Could you set down exactly the lines of the data below, starting at the one that holds "Calculations on Co3Au3Sn2" and ending at the one that holds "With DFT (LDA), we", both included, and only those?

[Collected data entries]
◆ ◆ ◆ ◆ ◆

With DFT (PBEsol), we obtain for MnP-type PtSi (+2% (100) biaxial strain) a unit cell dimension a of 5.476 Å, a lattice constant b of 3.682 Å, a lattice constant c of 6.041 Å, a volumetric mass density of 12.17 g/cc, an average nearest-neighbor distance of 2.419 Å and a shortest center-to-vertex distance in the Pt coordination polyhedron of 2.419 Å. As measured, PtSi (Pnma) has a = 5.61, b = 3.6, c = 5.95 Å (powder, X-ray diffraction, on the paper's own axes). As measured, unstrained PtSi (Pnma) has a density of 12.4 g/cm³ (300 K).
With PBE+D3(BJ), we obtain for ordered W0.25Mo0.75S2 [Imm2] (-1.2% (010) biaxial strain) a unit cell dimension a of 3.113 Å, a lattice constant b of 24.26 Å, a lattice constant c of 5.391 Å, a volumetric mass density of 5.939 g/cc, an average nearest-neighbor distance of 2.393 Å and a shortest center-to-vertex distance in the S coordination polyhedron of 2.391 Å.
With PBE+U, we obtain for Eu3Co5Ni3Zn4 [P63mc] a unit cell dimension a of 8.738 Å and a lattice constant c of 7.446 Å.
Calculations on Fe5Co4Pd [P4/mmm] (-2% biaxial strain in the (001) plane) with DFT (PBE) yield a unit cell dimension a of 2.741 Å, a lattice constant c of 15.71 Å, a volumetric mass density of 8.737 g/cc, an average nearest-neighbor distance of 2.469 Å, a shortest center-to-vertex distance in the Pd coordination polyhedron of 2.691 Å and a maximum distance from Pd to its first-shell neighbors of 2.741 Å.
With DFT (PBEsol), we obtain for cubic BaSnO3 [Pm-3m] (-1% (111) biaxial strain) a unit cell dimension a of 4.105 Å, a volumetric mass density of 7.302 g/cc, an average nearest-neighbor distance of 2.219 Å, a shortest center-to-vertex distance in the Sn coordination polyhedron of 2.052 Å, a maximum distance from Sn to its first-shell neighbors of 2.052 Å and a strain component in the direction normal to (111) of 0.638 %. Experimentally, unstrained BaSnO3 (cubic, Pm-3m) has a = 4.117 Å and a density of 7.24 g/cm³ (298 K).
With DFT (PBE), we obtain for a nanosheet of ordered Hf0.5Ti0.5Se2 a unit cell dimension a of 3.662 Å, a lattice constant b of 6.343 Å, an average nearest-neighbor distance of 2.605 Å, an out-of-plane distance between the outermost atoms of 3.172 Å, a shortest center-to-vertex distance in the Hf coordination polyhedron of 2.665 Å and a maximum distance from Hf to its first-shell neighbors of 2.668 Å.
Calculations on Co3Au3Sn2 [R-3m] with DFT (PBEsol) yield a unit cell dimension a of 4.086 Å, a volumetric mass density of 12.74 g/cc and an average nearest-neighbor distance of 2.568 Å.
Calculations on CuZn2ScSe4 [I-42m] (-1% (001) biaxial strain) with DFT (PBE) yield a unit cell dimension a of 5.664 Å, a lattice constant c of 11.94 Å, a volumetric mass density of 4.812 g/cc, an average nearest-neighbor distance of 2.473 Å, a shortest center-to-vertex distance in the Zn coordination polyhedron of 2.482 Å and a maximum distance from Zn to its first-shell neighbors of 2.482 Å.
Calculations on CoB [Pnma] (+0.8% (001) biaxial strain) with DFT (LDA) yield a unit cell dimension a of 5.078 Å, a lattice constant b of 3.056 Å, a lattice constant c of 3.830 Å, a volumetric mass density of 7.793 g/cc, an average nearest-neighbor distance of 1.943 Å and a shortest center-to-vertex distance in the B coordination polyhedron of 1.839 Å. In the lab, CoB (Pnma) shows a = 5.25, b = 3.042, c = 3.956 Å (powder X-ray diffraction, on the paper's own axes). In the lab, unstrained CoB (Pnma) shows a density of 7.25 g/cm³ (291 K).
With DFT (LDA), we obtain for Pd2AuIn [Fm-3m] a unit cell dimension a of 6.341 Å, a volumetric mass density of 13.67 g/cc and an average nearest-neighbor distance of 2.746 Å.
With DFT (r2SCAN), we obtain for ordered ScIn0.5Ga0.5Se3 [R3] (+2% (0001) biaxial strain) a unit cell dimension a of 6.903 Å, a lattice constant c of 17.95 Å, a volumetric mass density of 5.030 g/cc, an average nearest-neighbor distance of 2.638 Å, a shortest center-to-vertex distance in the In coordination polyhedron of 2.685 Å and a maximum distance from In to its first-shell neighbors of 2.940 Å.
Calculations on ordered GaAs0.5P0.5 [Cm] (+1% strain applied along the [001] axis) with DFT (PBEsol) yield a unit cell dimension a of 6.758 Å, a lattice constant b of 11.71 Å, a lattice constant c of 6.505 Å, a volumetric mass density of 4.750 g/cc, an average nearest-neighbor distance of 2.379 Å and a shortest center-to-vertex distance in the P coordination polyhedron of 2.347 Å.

◆ ◆ ◆ ◆ ◆

The completed task.
Calculations on Co3Au3Sn2 [R-3m] with DFT (PBEsol) yield a unit cell dimension a of 4.086 Å, a volumetric mass density of 12.74 g/cc and an average nearest-neighbor distance of 2.568 Å.
Calculations on CuZn2ScSe4 [I-42m] (-1% (001) biaxial strain) with DFT (PBE) yield a unit cell dimension a of 5.664 Å, a lattice constant c of 11.94 Å, a volumetric mass density of 4.812 g/cc, an average nearest-neighbor distance of 2.473 Å, a shortest center-to-vertex distance in the Zn coordination polyhedron of 2.482 Å and a maximum distance from Zn to its first-shell neighbors of 2.482 Å.
Calculations on CoB [Pnma] (+0.8% (001) biaxial strain) with DFT (LDA) yield a unit cell dimension a of 5.078 Å, a lattice constant b of 3.056 Å, a lattice constant c of 3.830 Å, a volumetric mass density of 7.793 g/cc, an average nearest-neighbor distance of 1.943 Å and a shortest center-to-vertex distance in the B coordination polyhedron of 1.839 Å. In the lab, CoB (Pnma) shows a = 5.25, b = 3.042, c = 3.956 Å (powder X-ray diffraction, on the paper's own axes). In the lab, unstrained CoB (Pnma) shows a density of 7.25 g/cm³ (291 K).
With DFT (LDA), we obtain for Pd2AuIn [Fm-3m] a unit cell dimension a of 6.341 Å, a volumetric mass density of 13.67 g/cc and an average nearest-neighbor distance of 2.746 Å.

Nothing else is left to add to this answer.